Sole AfD member at free Schindler's List screening laments 'misconceptions' about party
Some 500 cinemas across Germany marked International Holocaust Remembrance Day on Sunday with a screening of the Oscar-winning and critically acclaimed 1993 film Schindler’s List.
But only one of them required police protection: The small cinema in the West German town of Hachenburg, which stirred controversy by offering free admission to members of the far-right party Alternative for Germany (AfD).
The director of Hachenburg’s Cinexx, Karin Leicher, announced in early January its plans to hand out free tickets to moviegoers that would present a party membership card, citing the AfD’s repeated “trivialization of the events of that time.”
The responses to the initiative ranged from praise by left-wing activists and politicians to outrage by the AfD and even threats.
Several security personnel set up a check point at the entrance, in addition to police officers that were present. A police spokesperson noted that several units were on call, even though investigation into the threats yielded no indication of actual danger.
“We were naive,” Leicher told i24NEWS shortly before the screening. “This was a spontaneous idea and we were overwhelmed by the reactions. But we quickly realized just how important is this initiative, in order to show how extensive the atmosphere of fear and threats in Germany has become. With this film, we want to contribute to the fight against it, so maybe someone would reconsider marching in the streets with controversial symbols and spread fear.”
“Films are a window to the world and with films one can achieve a lot, especially with young people,” she added. “It cannot be that in Germany anti-Semitism and xenophobia take root and there are people that deny it and respond with aggression and threats.”
But days before the screening, Leicher decided not to single out the AfD. All were invited to view the film for free, or pay the seven euro fee as a donation.
It was also announced that the debate planned for after the screening will include Vice Chair of AfD faction in State Parliament of Rhineland-Palatinate, Joachim Paul.
“Our initial reaction was harsh because we saw this as a cheap provocation,” Paul told i24NEWS.
“People always place us next to the Nazis, which I find to be prejudicial and inappropriate. But the cinema yielded and agreed to have a discussion after the film, also for people that want to learn about the AfD – so I came," he said.
“I want to make clear: We are not a party that has problems with the film Schindler’s List, he added. “We even have Jewish members. But there are a lot misconceptions about the AfD that aren’t true.”

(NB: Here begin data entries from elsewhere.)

Relaxed structures: I4/mmm ZrAl3(001) on Fm-3m TiN(100)

5 cells of ZrAl3(001) on 9 of TiN(100), with [120] along [011]; the film is strained by +0.5% and +0.5% in the plane and −0.2% along its normal. The learned potential PET-MAD placed the film on the substrate, for up to three pairs of terminations. DFT then relaxed up to 6 Å on each side of the interface, with the rest of the substrate held and the rest of the film rigid, and the same atoms of each slab alone.

The strained slab of I4/mmm ZrAl3(001) alone (60 Al and 20 Zr atoms), relaxed in r2SCAN+rVV10:
80
Lattice="8.9787 0 0 0 8.9787 0 0 0 28" pbc="T T F"
Al 6.59 1.786 6.48
Al 1.203 3.582 6.48
Al 4.794 5.377 6.48
Al 8.386 7.173 6.48
Al 2.999 8.969 6.48
Zr 0.305 0.888 6.697
Zr 3.897 2.684 6.697
Zr 7.488 4.479 6.697
Zr 2.101 6.275 6.697
Zr 5.692 8.071 6.697
Al 4.795 0.888 8.649
Al 2.101 1.786 8.649
Al 8.386 2.684 8.649
Al 5.692 3.581 8.649
Al 2.999 4.479 8.649
Al 0.305 5.377 8.649
Al 6.59 6.275 8.649
Al 3.897 7.173 8.649
Al 1.203 8.071 8.649
Al 7.488 8.969 8.649
Zr 0.305 0.888 10.684
Zr 3.897 2.684 10.684
Zr 7.488 4.479 10.684
Zr 2.101 6.275 10.684
Zr 5.692 8.071 10.684
Al 6.59 1.786 10.811
Al 1.203 3.581 10.811
Al 4.794 5.377 10.811
Al 8.386 7.173 10.811
Al 2.999 8.969 10.811
Al 4.794 0.887 12.955
Al 2.101 1.786 12.954
Al 8.385 2.683 12.955
Al 5.693 3.581 12.954
Al 2.998 4.479 12.955
Al 0.306 5.377 12.954
Al 6.589 6.274 12.955
Al 3.897 7.173 12.954
Al 1.202 8.07 12.955
Al 7.489 8.969 12.954
Al 0.305 0.889 15.089
Al 3.896 2.685 15.089
Al 7.488 4.481 15.089
Al 2.101 6.277 15.089
Al 5.692 8.072 15.089
Zr 6.59 1.787 15.207
Zr 1.203 3.583 15.207
Zr 4.794 5.378 15.207
Zr 8.386 7.174 15.207
Zr 2.999 8.97 15.207
Al 4.79 0.89 17.216
Al 2.096 1.787 17.217
Al 8.382 2.686 17.216
Al 5.687 3.583 17.217
Al 2.995 4.482 17.216
Al 0.3 5.378 17.217
Al 6.586 6.278 17.216
Al 3.892 7.174 17.217
Al 1.199 8.073 17.216
Al 7.483 8.97 17.217
Zr 6.586 1.786 19.244
Zr 1.199 3.582 19.244
Zr 4.791 5.378 19.244
Zr 8.382 7.173 19.244
Zr 2.995 8.969 19.244
Al 0.299 0.888 19.343
Al 3.891 2.684 19.343
Al 7.482 4.48 19.343
Al 2.095 6.276 19.343
Al 5.686 8.071 19.343
Al 4.791 0.888 21.435
Al 2.096 1.788 21.435
Al 8.382 2.683 21.435
Al 5.687 3.583 21.435
Al 2.995 4.479 21.435
Al 0.3 5.379 21.435
Al 6.586 6.275 21.435
Al 3.892 7.175 21.435
Al 1.199 8.071 21.435
Al 7.483 8.97 21.435

The interface (60 Al, 54 N, 54 Ti and 20 Zr atoms), relaxed in r2SCAN+rVV10:
188
Lattice="8.9787 0 0 0 8.9787 0 0 0 40.96" pbc="T T F"
N 0.001 0 6.528
N 2.994 0 6.528
N 5.987 0 6.528
N 0.001 2.993 6.528
N 2.994 2.993 6.528
N 5.987 2.993 6.528
N 0.001 5.985 6.528
N 2.994 5.985 6.528
N 5.987 5.985 6.528
Ti 1.496 1.494 6.711
Ti 4.489 1.494 6.711
Ti 7.482 1.494 6.711
Ti 1.496 4.487 6.711
Ti 4.489 4.487 6.711
Ti 7.482 4.487 6.711
Ti 1.496 7.48 6.711
Ti 4.489 7.48 6.711
Ti 7.482 7.48 6.711
N 1.496 1.495 8.691
N 4.489 1.495 8.691
N 7.482 1.495 8.691
Ti 2.991 2.991 8.712
Ti 5.984 2.991 8.712
Ti 8.976 2.991 8.712
N 1.496 4.488 8.691
N 4.489 4.488 8.691
N 7.482 4.488 8.691
Ti 2.991 5.984 8.712
Ti 5.984 5.984 8.712
Ti 8.976 5.984 8.712
N 1.496 7.481 8.691
N 4.489 7.481 8.691
N 7.482 7.481 8.691
Ti 2.991 8.977 8.712
Ti 5.984 8.977 8.712
Ti 8.976 8.977 8.712
Ti 1.494 1.496 10.792
Ti 4.487 1.496 10.792
Ti 7.48 1.496 10.792
N -0.001 2.992 10.821
N 2.992 2.992 10.821
N 5.985 2.992 10.821
Ti 1.494 4.489 10.792
Ti 4.487 4.489 10.792
Ti 7.48 4.489 10.792
N -0.001 5.984 10.821
N 2.992 5.984 10.821
N 5.985 5.984 10.821
Ti 1.494 7.482 10.792
Ti 4.487 7.482 10.792
Ti 7.48 7.482 10.792
N -0.001 8.977 10.821
N 2.992 8.977 10.821
N 5.985 8.977 10.821
Ti 2.994 0.001 12.911
Ti 5.981 0.009 12.92
Ti 8.976 0.003 12.91
N 1.495 1.497 12.888
N 4.488 1.497 12.913
N 7.479 1.497 12.913
Ti 3 2.995 12.92
Ti 8.968 2.99 12.92
N 1.494 4.488 12.888
N 4.488 4.489 12.913
N 7.48 4.488 12.914
Ti 2.992 5.982 12.911
Ti 5.987 5.977 12.92
Ti 8.974 5.985 12.911
N 1.495 7.482 12.872
N 4.489 7.482 12.888
N 7.479 7.483 12.888
Ti 5.984 2.993 12.951
N 2.986 -0.001 15.02
N 5.974 0.011 15.04
Ti 1.489 1.526 14.991
Ti 4.472 1.519 15.043
Ti 7.458 1.483 15.043
N 3 3.003 15.04
N 8.965 2.984 15.04
Ti 1.498 4.461 14.991
Ti 4.508 4.505 15.044
Ti 7.494 4.469 15.045
N 0.001 5.988 15.02
N 2.989 5.99 15.02
N 5.993 5.976 15.041
Ti 1.494 7.482 14.963
Ti 4.516 7.487 14.991
Ti 7.451 7.478 14.991
N 8.977 8.975 15.02
N 5.983 2.994 15.08
N 1.494 7.483 17.016
N 1.509 1.487 17.071
Ti 0.073 2.948 17.093
Ti 2.913 3.039 17.092
Ti 5.983 2.994 17.111
N 1.478 4.5 17.071
Ti 0.054 6.009 17.067
Ti 2.967 6.043 17.067
Ti 6.028 6.064 17.093
N 4.476 7.468 17.071
N 7.489 7.499 17.071
Ti 0.019 8.923 17.067
Ti 5.937 8.905 17.093
Ti 2.933 8.957 17.067
N 4.462 1.537 17.258
N 7.44 1.474 17.259
N 4.525 4.514 17.26
N 7.503 4.452 17.262
Al 7.264 1.259 19.274
Al 4.247 1.706 19.272
Al 7.717 4.284 19.275
Al 4.69 4.732 19.274
Al 0.763 0.291 19.719
Al 1.491 3.001 19.651
Al 2.215 5.713 19.719
Al 8.687 6.766 19.716
Al 5.975 7.492 19.651
Al 3.266 8.217 19.721
Zr 5.977 3 21.389
Al 5.074 0.298 21.671
Al 8.68 2.098 21.666
Al 3.274 3.905 21.668
Al 6.88 5.704 21.664
Al 1.487 7.49 21.745
Zr 2.402 1.226 21.787
Zr 0.572 4.777 21.785
Zr 4.202 6.576 21.786
Zr 7.753 8.404 21.786
Al 7.735 3.881 23.75
Al 0.583 0.317 23.81
Al 6.857 1.242 23.75
Al 4.218 2.121 23.751
Al 1.487 3.001 23.805
Al 5.096 4.76 23.75
Al 2.391 5.685 23.81
Al 8.661 6.586 23.809
Al 5.977 7.49 23.805
Al 3.292 8.395 23.81
Zr 2.385 1.205 25.812
Zr 5.977 3.001 25.812
Zr 0.59 4.797 25.812
Zr 4.181 6.593 25.812
Zr 7.773 8.388 25.812
Al 5.078 0.307 25.928
Al 8.67 2.103 25.928
Al 3.282 3.899 25.928
Al 6.874 5.694 25.928
Al 1.487 7.49 25.928
Al 0.59 0.308 28.063
Al 6.874 1.206 28.064
Al 4.181 2.104 28.063
Al 1.486 3.001 28.064
Al 7.773 3.9 28.063
Al 5.078 4.797 28.064
Al 2.386 5.695 28.063
Al 8.669 6.593 28.064
Al 5.977 7.491 28.063
Al 3.282 8.389 28.064
Al 2.388 1.207 30.149
Al 5.98 3.003 30.149
Al 0.592 4.798 30.149
Al 4.184 6.594 30.149
Al 7.775 8.39 30.149
Zr 5.083 0.309 30.317
Zr 8.674 2.105 30.317
Zr 3.287 3.901 30.317
Zr 6.879 5.696 30.317
Zr 1.491 7.492 30.317
Al 0.589 0.312 32.33
Al 6.875 1.21 32.33
Al 4.181 2.108 32.33
Al 1.488 3.006 32.33
Al 7.772 3.904 32.33
Al 5.079 4.801 32.33
Al 2.385 5.699 32.33
Al 8.671 6.597 32.33
Al 5.977 7.495 32.33
Al 3.283 8.393 32.33
Zr 5.076 0.31 34.279
Zr 8.668 2.106 34.279
Zr 3.281 3.902 34.279
Zr 6.872 5.697 34.279
Zr 1.485 7.493 34.279
Al 2.382 1.212 34.462
Al 5.973 3.008 34.462
Al 0.586 4.804 34.462
Al 4.177 6.599 34.462
Al 7.769 8.395 34.462

The strained slab of I4/mmm ZrAl3(001) alone (60 Al and 20 Zr atoms), relaxed in r2SCAN+rVV10:
80
Lattice="8.9787 0 0 0 8.9787 0 0 0 28" pbc="T T F"
Al 0.587 0.315 6.568
Al 6.872 1.212 6.568
Al 4.179 2.11 6.568
Al 1.485 3.008 6.568
Al 7.77 3.906 6.568
Al 5.076 4.803 6.568
Al 2.383 5.702 6.568
Al 8.668 6.599 6.568
Al 5.974 7.497 6.568
Al 3.281 8.395 6.568
Al 5.077 0.314 8.656
Zr 2.384 1.212 8.722
Al 8.668 2.11 8.656
Zr 5.975 3.008 8.722
Al 3.281 3.906 8.656
Zr 0.588 4.804 8.722
Al 6.873 5.702 8.656
Zr 4.179 6.6 8.722
Al 1.486 7.497 8.656
Zr 7.771 8.395 8.722
Al 0.589 0.315 10.775
Al 6.873 1.212 10.775
Al 4.18 2.11 10.775
Al 1.486 3.008 10.775
Al 7.772 3.906 10.775
Al 5.077 4.803 10.775
Al 2.385 5.702 10.775
Al 8.669 6.599 10.775
Al 5.976 7.498 10.775
Al 3.281 8.395 10.775
Zr 2.386 1.213 12.79
Zr 5.978 3.008 12.79
Zr 0.59 4.804 12.79
Zr 4.182 6.6 12.79
Zr 7.773 8.396 12.79
Al 5.079 0.315 12.905
Al 8.67 2.11 12.905
Al 3.283 3.906 12.905
Al 6.875 5.702 12.905
Al 1.487 7.497 12.905
Al 0.591 0.316 15.041
Al 6.874 1.213 15.042
Al 4.182 2.111 15.041
Al 1.487 3.009 15.042
Al 7.774 3.907 15.041
Al 5.078 4.804 15.042
Al 2.386 5.703 15.041
Al 8.67 6.6 15.042
Al 5.978 7.498 15.041
Al 3.283 8.396 15.042
Al 2.389 1.214 17.126
Al 5.98 3.01 17.126
Al 0.593 4.806 17.126
Al 4.185 6.602 17.126
Al 7.776 8.397 17.126
Zr 5.084 0.316 17.295
Zr 8.675 2.112 17.295
Zr 3.288 3.908 17.295
Zr 6.879 5.704 17.295
Zr 1.492 7.499 17.295
Al 0.59 0.32 19.307
Al 6.876 1.217 19.307
Al 4.182 2.115 19.307
Al 1.488 3.013 19.307
Al 7.773 3.911 19.307
Al 5.08 4.809 19.307
Al 2.386 5.707 19.307
Al 8.671 6.605 19.307
Al 5.977 7.503 19.307
Al 3.284 8.4 19.307
Zr 5.077 0.318 21.256
Zr 8.669 2.113 21.256
Zr 3.281 3.909 21.256
Zr 6.873 5.705 21.256
Zr 1.486 7.501 21.256
Al 2.382 1.22 21.44
Al 5.974 3.015 21.44
Al 0.587 4.811 21.44
Al 4.178 6.607 21.44
Al 7.77 8.402 21.44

The claim that the party seeks to undermine remembrance culture in Germany is one such misconception, he says.
“Obviously we need to think about the Nazi period and the victims, and that needs to be part of our remembrance culture – but it is one part and not the only part. This is what we emphasize.”
Paul was the only outspoken AfD member or supporter to attend the screening. Most of the 360 audience members even chose to pay for their tickets, as a show of support for the cinema’s initiative.
“I've already seen the film twice, I’m here out of solidarity because of the attacks from the right,” Jörg, a local attendee told i24NEWS. “It is important that also the generation after us will learn from the past, so that such mistakes will not be repeated.”
“All Germans need the reminder not to move backwards but forwards. But whether the AfD understands this, it’s another question. I think it doesn’t,” noted another moviegoer, Michael, who lives in a nearby village.
President of Rhineland-Palatinate State Parliament, Hendrik Hering, agrees. “It is our duty to make sure to highlight what happened, how it happened and to employ all means possible, so that it can never happen again," he said.
“We cannot accept that the remembrance culture is eroded and Nazi crimes are relativized. This is our duty, no matter in what year we were born, but maybe some in the AfD need to be reminded of that,” the Hachenburg native said at the screening.
Most of the viewers at the screening thought the same. After credits rolled on the 195-minutes-long film, the promised debate quickly became a public confrontation between Paul and local left-wing activists.
The activists confronted him over his fellow party members walking out during a speech by a holocaust survivor in Bavaria and lamented a comment by AfD leader Alexander Gauland, who referred to the Nazi period as “bird shit” in an otherwise glorious German history.
As the argument continued a good hour after the end of the screening, one thing was made clear by the protesters: The fact that one member came to see a movie is not enough to appease AfD’s critics or to erase concerns over repeated belittling of the Holocaust.
Polina Garaev is i24NEWS's correspondent in Germany.